April 24, 2020

Horse 2700 - The Travel Blog: Day 24 (The Quiet Town)

Although the main road heads off to the northeast and a very big city, we're going to make a diversion through Bringachookalong, Kickastickalong, and up the Wy Development Road to the very small town of Wee Kepler.
Wee Kepler is one of those insanely small towns with a population of double digits on a busy day and which swells to more than a hundred thousand once a year, for the Wee Kepler sports day. Folks from all over the country converge on Wee Kepler for that one day in November when the Uppies and the Downies play in their annual Tommyball match.

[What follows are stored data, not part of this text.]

Surrogate-model predictions

## cubic Ba3SnO(100) on top of cubic calcium(100)
ML-predicted r²SCAN+rVV10 results
work of separation: 1.24 J/m²

## cubic palladium(100) on top of hexagonal barium aluminate (0001)
ML-predicted r²SCAN+rVV10 results
remark: this method failed a lab check: work of separation
work of separation: 1.34 J/m²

Surrogate-model predictions

According to ML-estimated r2SCAN+rVV10, the ZrC(100) [Fm-3m]/CsCuO(100) [Cmcm] interface (remark: this method failed a lab check: work of separation) has an interfacial work of separation of 1.09 J m⁻².

According to ML-estimated r2SCAN+rVV10, the YNi2(110) [Fd-3m]/TaN(10-11) [P-62m] interface has an interfacial work of separation of 3.67 J m⁻².

According to ML-estimated r2SCAN+rVV10, Mg(0001) on a tetragonal zirconia-type ZrO2(001) substrate (remark: this method failed a lab check: a work of adhesion's change between two substrates) has an interfacial work of separation of 0.98 J m⁻².

At the ML-estimated r2SCAN+rVV10 level, the MoO2(10-1) [P21/c]/ZnF2(101) [P42/mnm] interface (remark: this method failed a lab check: work of separation) shows an interfacial work of separation of 2.26 J m⁻².

According to ML-estimated r2SCAN+rVV10, the GdScO3(100) [Pnma]/GaN(11-20) [P63mc] interface has an interfacial work of separation of 1.7 J m⁻².

At the ML-estimated r2SCAN+rVV10 level, I41md NbAs(001) on Pnma NiSi(111) shows an interfacial work of separation of 4.39 J m⁻².

At the ML-estimated r2SCAN+rVV10 level, the CsPbF3(100) [Pm-3m]/AlInP2(100) [P-4m2] [zincblende (110)] interface shows an interfacial work of separation of 0.77 J m⁻².

According to ML-estimated r2SCAN+rVV10, the SiO2(01-11) [P3221]/Rb2O(100) [Fm-3m] interface has an interfacial work of separation of 0.86 J m⁻².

Surrogate-model predictions

ML-estimated r²SCAN+rVV10 run on film of hafnium oxide (010) [Pbca] on cubic rubidium hexachlorostannate (100) finished: work of separation = 0.4 J/m²
ML-estimated r²SCAN+rVV10 run on molybdenum diboride (10−14) (rhombohedral molybdenum diboride type)/iron(110) interface (remark: this method has passed no lab check, and failed one on pairs that react) finished: work of separation = 4.5 J/m²
ML-estimated r²SCAN+rVV10 run on film of cubic copper(I) bromide (110) on orthorhombic Na2PtO2(001) finished: work of separation = 0.4 J/m²
ML-estimated r²SCAN+rVV10 run on Im-3m Li(110) on P-62m Pt2Ge(10-10) finished: work of separation = 2.6 J/m²
ML-estimated r²SCAN+rVV10 run on Ti-terminated lead titanate (100) (tetragonal perovskite type)/cerium(001) interface (remark: this method failed a lab check: a work of adhesion's change between two substrates) finished: work of separation = 2.6 J/m²
ML-estimated r²SCAN+rVV10 run on film of cubic Pd3Sn(111) on β-TeO3(0001) (remark: this method failed a lab check: work of separation) finished: work of separation = 2.5 J/m²
ML-estimated r²SCAN+rVV10 run on film of FeB-type zirconium monogermanide (010) on orthorhombic yttrium orthoaluminate (001) (remark: this method failed a lab check: work of separation) finished: work of separation = 2.1 J/m²
ML-estimated r²SCAN+rVV10 run on Sr(111) on PtCoO2(01−12) (delafossite structure) (remark: this method has passed no lab check, and failed one on pairs that react) finished: work of separation = 2.4 J/m²
ML-estimated r²SCAN+rVV10 run on film of tetragonal AlInP2(001) [zincblende (100)] on cubic rubidium sulfide (110) finished: work of separation = 0.8 J/m²
ML-estimated r²SCAN+rVV10 run on film of zircon-type zirconium silicate (110) on layered antiperovskite Na4OI2(001) finished: work of separation = 0.4 J/m²
ML-estimated r²SCAN+rVV10 run on film of orthorhombic germanium difluoride (100) on cubic Cu3VS4(110) finished: work of separation = 0.6 J/m²
ML-estimated r²SCAN+rVV10 run on film of tetragonal zinc diphosphide (001) on rhombohedral bismuth selenide (0001) finished: work of separation = 0.4 J/m²
ML-estimated r²SCAN+rVV10 run on film of cubic scandium monosulfide (100) on cubic Nb3Al2C(100) finished: work of separation = 2.1 J/m²
ML-estimated r²SCAN+rVV10 run on film of rhombohedral Bi4Se3(0001) on trigonal nickel ditelluride (0001) finished: work of separation = 0.4 J/m²
ML-estimated r²SCAN+rVV10 run on film of hexagonal Nb3S4(10-10) on cubic LaPb3(110) finished: work of separation = 1.6 J/m²
ML-estimated r²SCAN+rVV10 run on P63/mmc Mg(0001) on I41/amd ScVO4(101) (remark: this method failed a lab check: work of separation) finished: work of separation = 1.1 J/m²
ML-estimated r²SCAN+rVV10 run on film of cubic zirconia(111) on rhombohedral gallium fluoride (0001) finished: work of separation = 1.3 J/m²
ML-estimated r²SCAN+rVV10 run on film of bcc radium(110) on tetragonal CuMnAs(001) finished: work of separation = 1.9 J/m²
ML-estimated r²SCAN+rVV10 run on carbon(0001) (graphite structure)/cobalt aluminide (110) interface (remark: this method failed its lab check) finished: work of separation = 0.3 J/m²
ML-estimated r²SCAN+rVV10 run on film of hexagonal AuSn(10-10) on B2 VTc(111) finished: work of separation = 3.1 J/m²
ML-estimated r²SCAN+rVV10 run on film of cubic cadmium telluride (110) on γ-AgI(110) finished: work of separation = 0.6 J/m²
ML-estimated r²SCAN+rVV10 run on film of cubic LaNi2(110) on rhombohedral RbHoO2(10-14) (remark: this method failed a lab check: work of separation) finished: work of separation = 1.3 J/m²
ML-estimated r²SCAN+rVV10 run on film of hexagonal LiPd(10-11) on cubic tetrairon nitride (110) finished: work of separation = 2.5 J/m²
ML-estimated r²SCAN+rVV10 run on film of monoclinic Ni3Sn4(001) on cubic LaCd(100) finished: work of separation = 2.5 J/m²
These notes report only estimates from a machine-learned model of what the named methods would give, not calculations or measurements. Some random noise has been added.

For the Ta interstitial at the interface of HfSi2 on SiGe(001) (remark: an idealized interface), we find the ML-r2SCAN bulk-to-interface segregation energy to be -2.1 eV.
The ML-r2SCAN number for the dopant segregation energy (best interface site relative to the semiconductor interior, negative if the interface is preferred) of one Cl atom in an interstitial position at the interface of Yb3Ge5 on Si(111) (remark: an idealized interface) is about -4.09 eV.
Method: ML-r2SCAN; property: bulk-to-interface transfer energy (dopant energy at the best interface site minus that in the semiconductor); structure: an interstitial N atom at the Ge(111) face beneath a layer of Ru2Si (Co2Si type) (remark: an idealized interface); value: about -1.9 eV.
Our ML-r2SCAN estimate of the minimum segregation energy (interface minus semiconductor interior, at the most favourable site) for a single Cr interstitial at the plane of contact between ScGe and Si(001) (remark: an idealized interface) is -2.3 eV.
With ML-r2SCAN, the interface segregation energy (lowest-energy interface site minus semiconductor bulk site) for the Sc_i defect placed at the Mo-on-SiGe(110) interface (remark: an idealized interface) is -2.9 eV.
Note that the ML-r2SCAN bulk-to-interface segregation energy for an interface between Nb3In and Si(111) containing a single Ti interstitial (remark: an idealized interface) is -2.4 eV.
For Zn at an interstitial site at the interface that SiGe(001) forms with MnSi (FeSi type) (remark: an idealized interface), we find the ML-r2SCAN interface segregation energy to be about -1.82 eV.
The interfacial segregation energy (energy at the preferred interface site, taking the semiconductor interior as zero) obtained with ML-r2SCAN for Ge occupying one Si site located at the Si(001)/TiPt3 boundary (remark: an idealized interface) is -0.2 eV.
Within the ML-r2SCAN approximation, the interfacial segregation energy for Ni at an interstitial site sitting between the Sr (fcc) film and the Si(001) surface (remark: an idealized interface) takes the value about -0.91 eV.
For reference, the ML-r2SCAN bulk-to-interface segregation energy for the Au_i defect sitting between the NiSi2 film and the SiGe(001) surface (remark: an idealized interface) is -2.7 eV.
The best-site segregation energy for As occupying one Si site at the interface of Si(001) with an overlayer of a-SiO1.22N0.52 (remark: an idealized interface; a learned potential made the glass), according to ML-r2SCAN, is -0.24 eV.
Density functional theory with ML-r2SCAN puts the interfacial dopant segregation energy for C at a site normally held by Si at an interface site in the CuAl2 (relaxed from COD 9012196)/Si(001) stack (remark: an idealized interface) at about -0.6 eV.
As for substitutional In at the interface of Si(001) with an overlayer of a-Ga0.9Al0.1O1.5 (remark: an idealized interface; a learned potential made the glass), the minimum segregation energy (interface minus semiconductor interior, at the most favourable site) with ML-r2SCAN comes out at about -0.1 eV.
[ML-r2SCAN] The interface segregation energy for the Sb-on-Si substitution placed at the TiNi2Ga-on-Si(111) interface (remark: an idealized interface) is about -0.1 eV.

Surrogate-model predictions

surrogate r2SCAN gives vacancy-mediated Sr_Si (V_Si partner) carrying total charge -2 in 4H-SiC a migration barrier of 3.84 eV.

In the morning is feté part of the day when at Wee Kepler Racecourse, there is a tat fair, the Wee Kepler Quarter Mile Cat Race, the Saucepan Head Jousting Tournament, an Oratory Competition, a Folk Meleé, as well as Axe Darts.
The Wee Kepler Tommyball Cup is the premier trophy that people come to see being played for and even though this is an amateur event, scouts from professional clubs have been known to pluck players from here and put them on the world stage.

The rules of Tommyball are so arcane and cryptic that the umpires need to hold a law degree just to be able to properly adjudicate the game. The game is traditionally played on a rhombus shaped field but the Wee Kepler Racecourse makes use of both the racetrack and the infield.

As with all Tommyball matches, there are fifteen players on a team; which includes two motorbike riders but unlike the professional game, the teams are allowed to allocate their weaponry credits across all fifteen players instead of just six. This had the unexpected result one year of the Uppies building an armored tank type thing out of their two motorbikes; which promptly fell over and remained on its back after firing a single shell. The Uppies lost 908-3 that year, which was unfortunate.

However since we have come on a Friday and in April instead of November, none of this is here. The only things which inhabit the town are the locals whose population is barely in double digits and of course the memories of Novembers past.
At this time of year, the place is so quiet that the only sounds that can be heard are the far off warbling of magpies and the gentle rustle of the wind in the trees.

There is a faint smell of decades of racing cat poop, and the long expired smells of grease and two stroke additive. There are faded adverts for things like Patriot brand cigarettes and Golden Fleece petrol and Homestead chicken and a bunch of other things that have faded slowly from people's memories and now exist only as faded detritus.
Over in the next town of MacDonald which is on the MacDonald River and named after some dude called MacDonald who presumably said "Wahay, A River! I'm going to name it after me because there's no way that the local people who already live here have discovered this before and have already given it a name", is a building that totally used to be a Pizza Hut. There are still a few 'used to be a Pizza Huts' around but they pale in comparison to the splendour of a 'used to be an IHOP' which are veritable cathedrals to pancakes.
"Ahhhhhh aahhhh aaah ah ahhhhhaaaah, Pancakes."
"This is a real estate agent now. Please get out of the premises."
"Okaaaaahhhhhhhaaaaaaay, Pancakes"

Small towns are full of memories of things that are not currently going on. For the people who make the annual pilgrimage out there, the whole journey has some kind of almost mythical feel about it. There is a sense of purpose when you have to go somewhere to do a special thing. For the people who live in small towns though, their sense of going somewhere for a special thing must by definition be in some other place that isn't there. The only place that I can think of where literally everyone shows up for a special thing in a town, is the town of Betoota in Queensland where the usual population of place is zero. That also explains the reason behind the name of the satirical online newspaper called the Betoota Advocate. The reportage of that newspaper is as imaginary as this road trip.

We can't actually stay in Wee Kepler because it is so small that it doesn't have a hotel. Admittedly I could just imagine up a hotel but that's a wee bit silly, isn't it?